Zoned Series: Writers write when stoned

I have difficulty maintaining memories in the present. The only thing that keeps me stable is muscle memory.

7.14.22.Thursday


I can give you a product based from pure passion, positive energy and a built-in muscle memory which instantly removes all negativity in all aspects of your life starting from your very mind.  On the intense side, baking has been my first love. I still remember the very first time I tried to experiment on flour.  My very first baked product is pizza.  I made the dough myself.  I was in fourth grade.  I was so hooked up with cooking shows.  I want to have my own when I grow up I used to say.  Still is true to this day.  I always imagine my kitchen.  Oh god!  I always imagine the way I put everything up in my kitchen. The design, the furniture, the kitchen equipment, my fridge, mixer and my oven.

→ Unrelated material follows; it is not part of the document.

["O", 0.323, 0.6625, 0.6257], ["Zr", 0.1449, 0.1327, 0.9015], ["O", 0.1249, 0.0934, 0.6016], ["Y", 0.0601, 0.2053, 0.66], ["O", 0.0276, 0.7639, 0.8574], ["O", 0.884, 0.2772, 0.5133], ["Y", 0.3888, 0.7879, 0.5708], ["Y", 0.9144, 0.8808, 0.9022], ["O", 0.9081, 0.9892, 0.6203], ["Zr", 0.4318, 0.2517, 0.6545], ["O", 0.7439, 0.5148, 0.8608], ["Y", 0.011, 0.878, 0.732], ["Zr", 0.1577, 0.6367, 0.9013], ["Zr", 0.6733, 0.8128, 0.6788], ["Y", 0.4248, 0.8562, 0.8891], ["O", 0.2305, 0.7327, 0.536], ["O", 0.3985, 0.695, 0.777], ["O", 0.7569, 0.7922, 0.62], ["O", 0.0283, 0.735, 0.9428], ["Zr", 0.9777, 0.393, 0.7398], ["O", 0.8494, 0.7659, 0.7054], ["O", 0.3882, 0.3924, 0.9745], ["O", 0.8324, 0.7316, 0.7945], ["O", 0.108, 0.6312, 0.4839], ["O", 0.3717, 0.8907, 0.9736], ["O", 0.1059, 0.799, 0.6737], ["Zr", 0.5779, 0.1342, 0.5648], ["Y", 0.055, 0.1819, 0.5447], ["Zr", 0.3789, 0.0969, 0.84], ["O", 0.8539, 0.8789, 0.4889], ["O", 0.728, 0.242, 0.8609], ["Zr", 0.4721, 0.3172, 0.7575], ["O", 0.8727, 0.3793, 0.978], ["O", 0.1133, 0.1188, 0.4773], ["Zr", 0.8411, 0.8883, 0.5636], ["O", 0.2638, 0.206, 0.667], ["O", 0.2138, 0.5896, 0.8357], ["O", 0.0519, 0.5864, 0.6225], ["O", 0.1062, 0.4658, 0.7765], ["O", 0.3671, 0.4692, 0.7779], ["Y", 0.4919, 0.5757, 0.6576], ["O", 0.4502, 0.1739, 0.7159], ["Zr", 0.6642, 0.584, 0.5495], ["O", 0.037, 0.2297, 0.9414], ["O", 0.8655, 0.4968, 0.7895], ["Zr", 0.158, 0.8773, 0.8339]]}, "definitions": "The barrier for holes is the channel's valence edge less the insulator's, and that for electrons is the insulator's conduction edge less the channel's. By our own rule, the glass's valence edge passes over one filled level for every 20 anions, which in oxides usually puts it 0.2 to 0.7 eV under the highest, and with nitrogen can put it further. Its conduction edge passes over up to as many empty levels that are spread over fewer than ten atoms.", "run_times": ["r²SCAN and HSE06 on the channel's crystal in our DFT code (8 atoms): 44 s on 16 vCPUs (Intel Xeon).", "melt, quench and vibrations of the glass with PET-MAD, 6 runs (97 atoms): 1,928 to 1,986 s each on 4 vCPUs (AMD EPYC).", "r²SCAN relaxation of the glass in our DFT code, 6 runs (97 atoms): 87 to 364 s each on 16 vCPUs (AMD EPYC, Intel Xeon).", "levels of the glass in our DFT code, once with HSE06 and twice with dielectric-dependent PBE0, 6 runs (97 atoms): 186 to 723 s each on 16 vCPUs (AMD EPYC, Intel Xeon).", "melt and quench of the insulator on the channel with PET-MAD, 10 runs (218 atoms): 545 to 1,784 s each on 16 vCPUs (AMD EPYC, Intel Xeon).", "r²SCAN relaxation of the stack in our DFT code, 10 runs (218 atoms): 170 to 434 s each on 16 vCPUs (AMD EPYC, Intel Xeon)."]}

relaxed about 0.3 eV lower isn't counted, since in it the materials mixed."]}, "run_times": ["r²SCAN+rVV10 stresses of the perfect crystal, for its lattice, in the DFT code (2 atoms): 11 s on 16 vCPUs (AMD EPYC).", "relaxations with the learned potential PET-MAD, which propose the guest's sites, 3 runs (128 to 188 atoms): 47 to 539 s each on 16 vCPUs (Intel Xeon).", "r²SCAN+rVV10 relaxation, 18 runs (128 to 188 atoms): 170 to 2,685 s each on 8 vCPUs (AMD EPYC, AMD EPYC 9755, Intel Xeon).", "r²SCAN+rVV10 single point, with a search for lower electronic states, in the DFT code, 11 runs (128 to 188 atoms): 189 to 1,187 s each on 16 vCPUs (AMD EPYC, Intel Xeon).", "rev-vdW-DF2 stresses of the perfect crystal, for its lattice, in the DFT code (2 atoms): 11 s on 16 vCPUs (AMD EPYC).", "rev-vdW-DF2 single point, with a search for lower electronic states, in the DFT code, 2 runs (128 atoms): 89 to 217 s each on 16 vCPUs (AMD EPYC, Intel Xeon).", "RPBE+D4 stresses of the perfect crystal, for its lattice, in the DFT code (2 atoms): 8 s on 16 vCPUs (AMD EPYC).", "RPBE+D4 single point, with a search for lower electronic states, in the DFT code, 2 runs (128 atoms): 98 to 189 s each on 16 vCPUs (AMD EPYC, Intel Xeon).", "rev-vdW-DF2 single point, with a search for lower electronic states, in the DFT code, 2 runs (188 atoms): 23 to 27 s each on one H100.", "rev-vdW-DF2 single point, with a search for lower electronic states, in the DFT code, 2 runs (188 atoms): 20 to 24 s each on one H200.", "RPBE+D4 single point, with a search for lower electronic states, in the DFT code, 2 runs (188 atoms): 21 to 26 s each on one H100.", "RPBE+D4 single point, with a search for lower electronic states, in the DFT code, 2 runs (188 atoms): 18 to 23 s each on one H200.", "r²SCAN+rVV10 single point, with a search for lower electronic states, in the DFT code (188 atoms): 57 s on one H200.", "r²SCAN+rVV10 single point, with a search for lower electronic states, in the DFT code (188 atoms): 66 s on one H100."]}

I'm in heaven.  

7.18.22.Monday5am


(7.14.22.Thursday [time not noted] is the very first time I realized my condition.)  Imagine the very first time I experienced my condition was 12 years ago.  I was in complete denial then.  I can't imagine I can no longer function as efficiently as I was and that broke the shit out of me.  I was really angry but I had no idea and it manifested in so many crazy ways.  People I love the most, my family, they are most certain I am just making a pity out of myself.  While there was a battle inside me trying to figure out how to manage my new self because I know from the bottom of my heart and in the depth of my physical core that I have become impaired indeed.  The difficulty in all aspects are heightened because it is an impairment which is not physical.  Not because I pity myself.  It's because I know myself.  I still got my grit but it's like I have a cane and it's only me who can see and accept the blow I take every second.  Anyone who would see me stagger would throw slats of me being a brat.  Not even an inch of compassion may be found.  This is what LIFE is!  This was illustrated explicitly in the holy bible.  The betrayal of Judas.  Judas is one of the 12 apostles.  Judas is family.  Only family can betray you.  Your enemies will never betray you.  You know they are enemies.  The denial of Peter 3x.  People chose Jesus to die rather then Barabas.  These are things that are happening to me right now.  He is leading the way.  Thank you Lord. (Bear with my spiritual flow.  It's worship Sunday.  He's the reason I am able to endure love.)